10) Hinkle Fieldhouse:
Yeah, it’s not basketball season yet, but Hinkle’s history makes it worth a visit. UofL is the unofficial owner of Hinkle as they have won their last 3 meetings with Butler there.
9) Giordanos Pizza:
Technically, its a little bit of Chicago in Indy. However, you need to pick a piece of the best pizza around like Jaire Alexander picks passes. Unlike Jaire, you won’t be able to pick 6 with this pizza. 2 pieces will do ya.
EDITOR’S NOTE: Giordano’s is way too low on this list IMO
8) Indianapolis Motor Speedway Museum:
The only place in Indianapolis you will find anything speedier and with more traction than Lamar “Action” Jackson and Reggie Bonnafon. Although, I’m not entirely sure it’s a fact anything there is actually speedier than these two.
7) Victory Field:
Listen, I think Louisville Slugger Field is way better. However, what better place to tour on a Sunday after a UofL victory than Victory Field? In a year or two, former UofL great Brendan McKay will play on that field and UofL will own another team from Indiana when he’s done.
6) Monument Circle:
Go check out these sentinels of bronze and stone. May be pick out a nice spot for Lamar’s statue because after he does mesmerizing things no other human can do in Lucas Oil Stadium, the city will want to honor him. It’s also important to note UofL has a living, breathing monument of a man on their team and his name is Mekhi Becton.
5) Indianapolis Zoo:
Visit the zoo to see the only natural beings scarier than James Hearns, Drew Bailey, De’Asian Richardson, and Trevon Young. Actually, who am I kidding? There’s nothing in that zoo that is scarier. The animals tremble in fear at the sight of our fearsome foursome.
4) Bar, Club, and Pub Tour:
Like Jaylen Smith, Seth Dawkins, and the rest of the Breadwinners have a ball on the field, you can have a ball off of it. Hit up the town, paint it red and black, throw up a few Ls, and show Indy that the Ville knows how to live it up.
3) Crown Hill Cemetery:
It isn’t Cave Hill Cemetery, but it’s beautiful. I hear there is a plot for all the opinions of UofL’s haters with a very beautiful tombstone and an epitaph that reads: “Haters gonna hate, but UofL is great. You don’t want these Cards!” I also hear all of the opponents Chucky Williams and Stacy Thomas have taken the souls of over the years are buried here.
2) Indianapolis Children’s Museum:
Plenty of fun exhibits for kids and adults alike. Check out the National Geographic: Treasures of the Earth exhibit. Rumor has it they have a copy of Bobby Petrino’s playbook encased in bulletproof glass and on display.

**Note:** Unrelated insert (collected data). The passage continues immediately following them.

Computed values

formula, symmetry, case, method, remark, ω_max(Γ) [cm^-1], experiment
4H diamond (C), -, -, GGA-PBEsol, without LO-TO splitting, 1316, "C (diamond, Fd-3m): highest zone-centre phonon = 1332 cm⁻¹ (single crystal, Raman)"
Pb2HfSnO6, P4/mmm, -, SevenNet-0 (machine-learned potential), without LO-TO splitting, 724, -
MgAl4HfN6, Cm, -, PET-OMAD-S (machine-learned potential), without LO-TO splitting, 746, -
TiWAl2Ru2, Imm2, -, MACE-MPA-0 (machine-learned potential), without LO-TO splitting, 433, -
BaS, Fm-3m, with the lattice vectors of PbS, GGA-PBEsol, without LO-TO splitting, 214, "unstrained BaS (NaCl type, Fm-3m): zone-centre TO phonon = 158 cm⁻¹"
ScBiFe2O6, R3, -, MACE-MPA-0 (machine-learned potential), not the ground state; without LO-TO splitting, 569, -
ordered MgS0.25Te0.75, P-4m2, -0.75% biaxial strain parallel to (001), optB88-vdW, without LO-TO splitting, 319, -
TiO2, P42/nmc, -, GGA-PBE, without LO-TO splitting, 633, "TiO2 (rutile, P42/mnm): highest zone-centre phonon = 826 cm⁻¹ (Raman)"
Th2SbO2I, P4mm, -, GGA-PBEsol, without LO-TO splitting, 397, -
HgZnS2, P3m1, -, GGA-PBEsol, without LO-TO splitting, 326, -
SmCa, P4/mmm, -, PET-OMat-S (machine-learned potential), without LO-TO splitting, 150, -
YTlBr4, Cmmm, [001] axis strained uniaxially by +2.25%, GGA-PBEsol, without LO-TO splitting, 195, -
zinc blende ZnS, -, "+3% biaxial strain in (001), no Poisson relaxation", PBE+D3, without LO-TO splitting, 256, "unstrained ZnS (F-43m): highest zone-centre phonon = 278 cm⁻¹ (at 16 K, by Raman scattering)"
Cu2GaBSi2, P-6m2, -, PET-OMAD-S (machine-learned potential), without LO-TO splitting, 492, -
BaSiO2S, P4/mmm, -, MACE-MPA-0 (machine-learned potential), without LO-TO splitting, 367, -
HgMnSeTe, P3m1, -, PW91+U, without LO-TO splitting, 177, -
RuSi2, Fm-3m, with the lattice vectors of CoSi2, GGA-PBE, without LO-TO splitting, 386, -
InBAsSb, R3m, -, GGA-PBE, without LO-TO splitting, 581, -
SiGe2N4, I-42d, -0.5% biaxial strain in the (001) plane, GGA-PBEsol, without LO-TO splitting, 896, -
InB2N3, P3m1, -, PET-OMat-S (machine-learned potential), without LO-TO splitting, 1228, -
ordered Cd0.5Hg0.5S, P3m1, -2.4% biaxial strain parallel to (10-10), Stillinger-Weber (force field), without LO-TO splitting, 380, -
CoPtCu2, Pmmm, -, SevenNet-0 (machine-learned potential), doubtful: it relaxed to a cell whose proportions differ from the given one's by over 8%; without LO-TO splitting, 222, -
fluorite-type ScH2, -, -, LDA, without LO-TO splitting, 1237, -
InGa2P3, P3m1, -2.4% biaxial strain parallel to (11-20), GGA-PBE, without LO-TO splitting, 376, -
ordered In0.6Al0.4As0.6P0.4, R3m, -, PET-OMat-S (machine-learned potential), without LO-TO splitting, 410, -
ordered GaTe0.5Se0.5, P-6m2, -, PBE+D3(BJ), without LO-TO splitting, 293, -
B2NAs, P-6m2, -, GFN1-xTB (tight binding), doubtful: it relaxed to a cell whose proportions differ from the given one's by over 8%; without LO-TO splitting, 1282, -
Ti3VSi8, Cm, -, PET-OMat-S (machine-learned potential), without LO-TO splitting, 452, -
LiLaCu4Ge4, P4mm, -, MACE-MPA-0 (machine-learned potential), without LO-TO splitting, 220, -
AlBO3, R-3c, on the lattice of CrBO3, GGA-PBEsol, without LO-TO splitting, 1186, -
ordered Hf0.25Ti0.75Si2, Amm2, -, PET-OMAD-S (machine-learned potential), without LO-TO splitting, 459, -
YNiBi, F-43m, with the lattice vectors of YPtBi, r²SCAN, doubtful: the smearing may have much effect on the result; without LO-TO splitting, 139, -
DFT results

The (001) surface of FeB (Pnma) (7.9 Å film) was studied in PBE, where its D(E) averaged from about 0.2 eV below to about 0.2 eV above EF equals 0.650 states/eV per atom, its near-EF spin polarization equals -42.14 % and its highest spin moment of any atom equals 1.891 Bohr magnetons.
the (001) CrB-type calcium monosilicide surface (7.7 Å thin film) was studied in LDA, where its D(E) averaged from about 0.2 eV below to about 0.2 eV above EF equals 0.508 states/eV per atom.
Within PBEsol, a (110) surface slab of HfCd (film thickness ~9 Å, {100}-oriented with respect to the parent cubic axes, Ga in place of the outermost Cd) is found to have a D(E) averaged from about 0.2 eV below to about 0.2 eV above EF of 0.880 states/eV per atom.
FeB-type YNi (Pnma) was studied in PBEsol, where its D(E) averaged from about 0.2 eV below to about 0.2 eV above EF equals 0.741 states/eV per atom.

In2AgCsBr8 [P-3] by r2SCAN+rVV10 → energy offset between the first and second valence bands 0.00 eV
In3ScS6 [R3] by DFT-r2SCAN → energy offset between the first and second valence bands 0.02 eV
PaAcCa2P4 [P2/m] by r2SCAN+rVV10 → energy offset between the first and second valence bands 0.29 eV
Sr3Li4Si2N6 [C2/m] by DFT-r2SCAN → energy offset between the first and second valence bands 0.19 eV
AgLa5Se8 [I-4] by r2SCAN+rVV10 → energy offset between the first and second valence bands 0.33 eV
ZnYAsO [P4/nmm] by DFT-r2SCAN → energy offset between the first and second valence bands 0.00 eV
Al5CuTe8 [C2] by r2SCAN+rVV10 → energy offset between the first and second valence bands 0.03 eV
ZrMgLa2O6 [R-3] by DFT-r2SCAN → energy offset between the first and second valence bands 0.16 eV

1) NCAA Headquarters and Hall of Champions:
Make your best signs and go protest the dummies that run the NCAA. One of the signs should be Lamar Jackson doing a Heisman pose and reading, “Make the playoff 8, so the nation can see the greatest 8.” Also, check out the Hall of Champions where I’m betting you will see things related to the 2013 National Title. Take a picture of it, go print it out, and mail it to the NCAA with a letter saying, “Just because you say it didn’t happen, doesn’t mean it didn’t happen. Free the Banner!”
See? Plenty of things to do in Indy if you go up Friday or are there on Sunday. Obviously, Saturday is all about tailgating and football. Hope you enjoyed your not so typical Top 10 list from me, Mr. Puntastic.